By: Robert Curry
June 6, 2016
t is a remarkable fact, though little noticed, that we no longer conduct our politics in the language of the Founders. What that means is that we no longer think politically in their terms.
Take for example the Founders on our rights. George Washington wrote that the American Founding occurred during a time “when the rights of mankind were better understood and more clearly defined than at any former period.” That new understanding of our rights is what the Founding is all about.
But do we today remember what the Founders knew?
The Declaration of Independence declared that we have “unalienable rights.” It went on to issue a challenge to the legitimacy of every government then in existence, declaring that securing these unalienable rights is the very purpose of government (“…to secure these rights, Governments are instituted among Men…”).
Unalienable rights are at the core of the Founding. Yet except for ritual observances on special occasions, have you noticed that unalienable rights have largely gone missing from American politics? In day-to-day politics constitutional rights are often invoked, but very rarely or almost never unalienable rights. Though familiar in one sense, the term “unalienable rights” has the unfamiliarity of a special item only brought out for special occasions.
For example, I listened to our rights being discussed on talk radio recently. The topic was billboards with this message: “In the beginning, God created…” Evidently, some atheists and others were objecting to the message on the billboards, even claiming it needed to be suppressed because it was “hate speech.” The host of the show defended the people who had posted the message, claiming they had a constitutional right to post the message. Because he believed he was fighting the good fight, we can appreciate his good intentions. But was he fighting for our rights on the right ground?
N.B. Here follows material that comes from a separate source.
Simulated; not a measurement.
{"formula": "Na4Be2SnSi6O18·2H2O", "space_group": "C2/c", "property": "electric field gradients and quadrupole couplings", "method": {"name": "r²SCAN", "program": "dft", "known_error": "In our tests on 74 crystals, 83 quadrupole couplings of various elements lay typically 10% from the measured ones, and within 25% four times in five, though small ones can be far off."}, "notes": ["The gradients are for atoms at rest. Vzz is the tensor's principal value of largest size. A coupling is the size of eQVzz/h, for the isotope's tabulated quadrupole moment Q (Stone, IAEA, INDC(NDS)-0833, 2021). A site's number counts its element's sites in the structure's order.", "Spin–orbit coupling is left out, which can move the gradients at and beside Sn. In our tests it moved some heavy elements' by next to nothing, and Bi's in Bi₂Se₃ by over half.", "Our tests had no ²H. Where water or a CH₃, NH₃ or NH₄ group turns, a measured coupling is an average, and can be far smaller.", "The remaining notes are on the crystal's structure and ground state.", "The gap in r²SCAN is typically 20 to 30% too narrow, by our tests."], "caution": "Some of these results are doubtful; see the notes after them.", "structure": {"cell": {"a": 20.633, "b": 7.417, "c": 12.001, "beta": 117.33}, "sites": [["Na", "8f", 0.0535, 0.2328, 0.2002], ["Na", "8f", 0.243, 0.0592, 0.268], ["Be", "4e", 0, 0.5787, 0.25], ["Be", "4e", 0, 0.8936, 0.25], ["Sn", "4c", 0.25, 0.25, 0], ["H", "8f", 0.1847, 0.1389, 0.4168], ["H", "8f", 0.1881, 0.3447, 0.4015], ["Si", "8f", 0.1021, 0.0574, 0.9994], ["Si", "8f", 0.1041, 0.4645, 0.9939], ["Si", "8f", 0.1173, 0.24, 0.6968], ["O", "8f", 0.0398, 0.454, 0.3693], ["O", "8f", 0.0435, 0.0194, 0.3675], ["O", "8f", 0.0552, 0.2633, 0.7408], ["O", "8f", 0.0837, 0.2637, 0.0271], ["O", "8f", 0.1008, 0.0548, 0.6157], ["O", "8f", 0.1196, 0.4149, 0.6177], ["O", "8f", 0.1816, 0.231, 0.3559], ["O", "8f", 0.1819, 0.4553, 0.9909], ["O", "8f", 0.1858, 0.0528, 0.0203], ["O", "8f", 0.2, 0.2193, 0.8083]], "relaxed_in": "r²SCAN", "starting_structure": "a calculated one from the Materials Project"}, "values": {"sites": {"Na1": {"Vzz_1e21_V_per_m2": -0.89, "asymmetry": 0.19, "Vzz_axis": "towards a neighbouring O", "isotope": "23Na", "quadrupole_coupling_size_MHz": 2.23, "highest_NQR_line_MHz": 1.12}, "Na2": {"Vzz_1e21_V_per_m2": -1.01, "asymmetry": 0.44, "Vzz_axis": "towards a neighbouring O", "isotope": "23Na", "quadrupole_coupling_size_MHz": 2.53, "highest_NQR_line_MHz": 1.3}, "Be1": {"Vzz_1e21_V_per_m2": -0.34, "asymmetry": 0.8, "isotope": "9Be", "quadrupole_coupling_size_MHz": 0.438, "highest_NQR_line_MHz": 0.241}, "Be2": {"Vzz_1e21_V_per_m2": -0.31, "asymmetry": 0.88, "isotope": "9Be", "quadrupole_coupling_size_MHz": 0.402, "highest_NQR_line_MHz": 0.225}, "Sn": {"Vzz_1e21_V_per_m2": -2.05, "asymmetry": 0.26}, "H1": {"Vzz_1e21_V_per_m2": 3.45, "asymmetry": 0.13, "isotope": "2H", "quadrupole_coupling_size_MHz": 0.238, "highest_NQR_line_MHz": 0.186}, "H2": {"Vzz_1e21_V_per_m2": 3.47, "asymmetry": 0.13, "isotope": "2H", "quadrupole_coupling_size_MHz": 0.24, "highest_NQR_line_MHz": 0.187}, "Si1": {"Vzz_1e21_V_per_m2": -3.4, "asymmetry": 0.41}, "Si2": {"Vzz_1e21_V_per_m2": -3.3, "asymmetry": 0.39}, "Si3": {"Vzz_1e21_V_per_m2": -2.17, "asymmetry": 0.53}, "O1": {"Vzz_1e21_V_per_m2": 5.14, "asymmetry": 0.34, "isotope": "17O", "quadrupole_coupling_size_MHz": 3.18, "highest_NQR_line_MHz": 0.933}, "O2": {"Vzz_1e21_V_per_m2": 5.36, "asymmetry": 0.37, "isotope": "17O", "quadrupole_coupling_size_MHz": 3.32, "highest_NQR_line_MHz": 0.971}, "O3": {"Vzz_1e21_V_per_m2": 6.19, "asymmetry": 0.65, "isotope": "17O", "quadrupole_coupling_size_MHz": 3.83, "highest_NQR_line_MHz": 1.07}, "O4": {"Vzz_1e21_V_per_m2": 7.82, "asymmetry": 0.49, "isotope": "17O", "quadrupole_coupling_size_MHz": 4.84, "highest_NQR_line_MHz": 1.39}, "O5": {"Vzz_1e21_V_per_m2": 8.62, "asymmetry": 0.29, "isotope": "17O", "quadrupole_coupling_size_MHz": 5.33, "highest_NQR_line_MHz": 1.58}, "O6": {"Vzz_1e21_V_per_m2": 8.85, "asymmetry": 0.15, "isotope": "17O", "quadrupole_coupling_size_MHz": 5.48, "highest_NQR_line_MHz": 1.64}, "O7": {"Vzz_1e21_V_per_m2": -13.8, "asymmetry": 0.78, "isotope": "17O", "quadrupole_coupling_size_MHz": 8.53, "highest_NQR_line_MHz": 2.34}, "O8": {"Vzz_1e21_V_per_m2": 7.47, "asymmetry": 0.56, "isotope": "17O", "quadrupole_coupling_size_MHz": 4.63, "highest_NQR_line_MHz": 1.32}, "O9": {"Vzz_1e21_V_per_m2": 7.0, "asymmetry": 0.45, "isotope": "17O", "quadrupole_coupling_size_MHz": 4.33, "highest_NQR_line_MHz": 1.25}, "O10": {"Vzz_1e21_V_per_m2": 7.2, "asymmetry": 0.57, "isotope": "17O", "quadrupole_coupling_size_MHz": 4.46, "highest_NQR_line_MHz": 1.27}}}, "ground_state": {"method": "r²SCAN", "program": "dft", "energy_above_hull_meV_per_atom": 0, "magnetic_order": "none"}, "notes_on_the_results": {"notes": ["Where the asymmetry is near 1, Vzz's sign and axis say little."]}, "run_times": {"this_property": ["r²SCAN single point with electric field gradients (74 atoms, 45 k-points): 33 s on 16 vCPUs (AMD EPYC)."]}}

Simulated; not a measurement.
{"formula": "SrCuIn", "space_group": "C2/m", "property": "orbital make-up of the electronic states", "method": {"name": "r²SCAN, with Löwdin's projections of the states", "program": "our DFT code", "known_error": "In our tests on 61 crystals, our DFT code and VASP agreed within 0.05 eV on a centre and 1 point on a share nine times in ten, but another choice of orbitals often changes a share by 10 to 60% of itself, and typically moves a centre by 0.1 eV, or by 0.3 for an early metal's d and 0.7 for a metal's p."}, "notes": ["Our DFT code projects the states on free atoms' orbitals, made orthogonal by Löwdin's method, and our own script averages over energy, so counts and shares are approximate.", "A shell's centre is the mean energy of the middle 80% of its filled states, over all its element's atoms, and its marks are the means around their 10% and 90% points. Its count includes its share of the bonds, so a formally empty shell has one too.", "Energies are from the Fermi level, and states are counted down to −12 eV, or −17 for In 5s and In 5p. A shell may have gaps between its marks, so its centre is a mean and needn't be a level. Weight in a distant band can pull a mark far out, and the centre too.", "Densities of states are of both spins, and are converged to about 5%, except beside narrow peaks and in dips. Those at the Fermi level are averaged over about 0.1 eV, so beside a steep edge they take in its tail.", "The rest of the states lies in shells that aren't named, such as most elements' outer s, or in no orbital, as between the atoms. Most metals' empty p shells aren't projected on, so their neighbours' counts and shares take in part of that weight.", "The empty d shell of Sr is projected on for the shares, and not for the counts.", "The d shell of Sr is wide enough to take in part of the neighbours' states, so its weight at the Fermi level can be too high.", "These states are calculated without spin–orbit coupling, which would split In 5p."], "caution": "The crystal's structure or ground state is in some doubt; see the notes after the results.", "values": {"filled_shells": {"Cu 3d": {"electrons_per_atom": 9.8, "centre_eV": -2.89, "lower_mark_eV": -3.3, "upper_mark_eV": -2.3}, "In 5s": {"electrons_per_atom": 1.5, "centre_eV": -5.24, "lower_mark_eV": -7.7, "upper_mark_eV": -1.6}, "In 5p": {"electrons_per_atom": 2.7, "centre_eV": -2.07, "lower_mark_eV": -5.4, "upper_mark_eV": -0.3}}, "states_at_the_fermi_level_per_eV_per_atom": 0.5, "mean_states_per_eV_per_atom_in_ranges_from_the_fermi_level": {"−1.5 to 0 eV": 0.5, "−0.3 to 0 eV": 0.49, "0 to 0.3 eV": 0.5, "0 to 1.5 eV": 0.51}, "shares_at_the_fermi_level_percent": {"In 5p": 47, "Sr 4d": 30, "Cu 3d": 6, "In 5s": 4, "the rest": 14}, "states_at_the_fermi_level_per_eV_per_atom_of_its_element": {"Sr 4d": 0.44, "Cu 3d": 0.09, "In 5s": 0.059, "In 5p": 0.69}}, "structure": {"cell": {"a": 11.384, "b": 4.408, "c": 7.538, "beta": 125.88}, "sites": [["Sr", "4i", 0.0723, 0, 0.3125], ["Cu", "4i", 0.3739, 0, 0.3203], ["In", "4i", 0.2928, 0, 0.8973]], "relaxed_in": "r²SCAN", "starting_structure": "a calculated one from the Alexandria database"}, "ground_state": {"method": "r²SCAN", "program": "our DFT code", "energy_above_hull_meV_per_atom": 74, "magnetic_order": "none"}, "notes_on_the_results": {"notes": ["Within 1.5 eV of the Fermi level the density of states, per eV and atom and averaged over about 0.1 eV, is highest (0.66) at +0.65 eV. Within 1.5 eV of the Fermi level it is lowest (0.36) at the lower end of that range.", "The remaining notes are on the crystal's structure and ground state.", "Another structure of this formula, one built by analogy with a form of SrAuIn, in space group Pnma, lies 7 meV per atom below the crystal."]}, "run_times": {"this_property": ["Our DFT code, r²SCAN single point with density of states, 2 runs (6 atoms, 9×9×9 k-mesh, 17×17×17 k-mesh for the density of states): 53 to 72 s each on 16 vCPUs (AMD EPYC).", "Of these, the runs added for the analysis of the shells (methods run: r²SCAN) used 14 vCPU-minutes.", "Of these, the runs added for the analysis of the Fermi level (methods run: r²SCAN) used 19 vCPU-minutes.", "A calculation may also rest on runs that weren't added for it."]}}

Not according to the Founders.
If the talk show host had been Thomas Jefferson he would have said they had an unalienable right to post their message.
But why not call it a constitutional right? Don’t we derive our right to freedom of speech from the Constitution, specifically from the First Amendment?
To get to the correct answer to this question, we need to remember what the Constitution does. It defines how the federal government is to function—and the very purpose of government, according to the Founders, is to secure our unalienable rights. Consequently, unalienable rights are senior to, on a higher level than, even the Constitution itself. The sequence in logic goes like this:
• Unalienable Rights first
• Then the Constitution: the Framers’ (brilliant) design for a government to fulfill the purpose of government by securing our unalienable rights.
The Constitution is all about defining and dispersing the powers of government. It is fundamentally a design for limiting the government, limiting it precisely in order to secure our unalienable rights from people in government who would try to violate our rights. As Jefferson said, “let no more be heard of confidence in man, but bind him down from mischief by the chains of the Constitution.”
Now take a look at the First Amendment. Notice how it begins: “Congress shall make no law…abridging the freedom of speech, or of the press…” No right is here granted to the citizen. The First Amendment, carefully written by James Madison, follows the logic of the Constitution as a whole; it restricts what government, in this case Congress, can do.
The Constitution is not the source of our right to freedom of speech. It cannot be because freedom of speech is an unalienable right. What the First Amendment can do is recognize that already existing unalienable right by forbidding the government from abridging it. And that is precisely what it does.
Consequently, according to the Founders, the people who posted the message on the billboards do not have a constitutional right to freedom of speech. They have, and we have, an unalienable right to freedom of speech, specially protected by a specific Constitutional limitation on the power of government.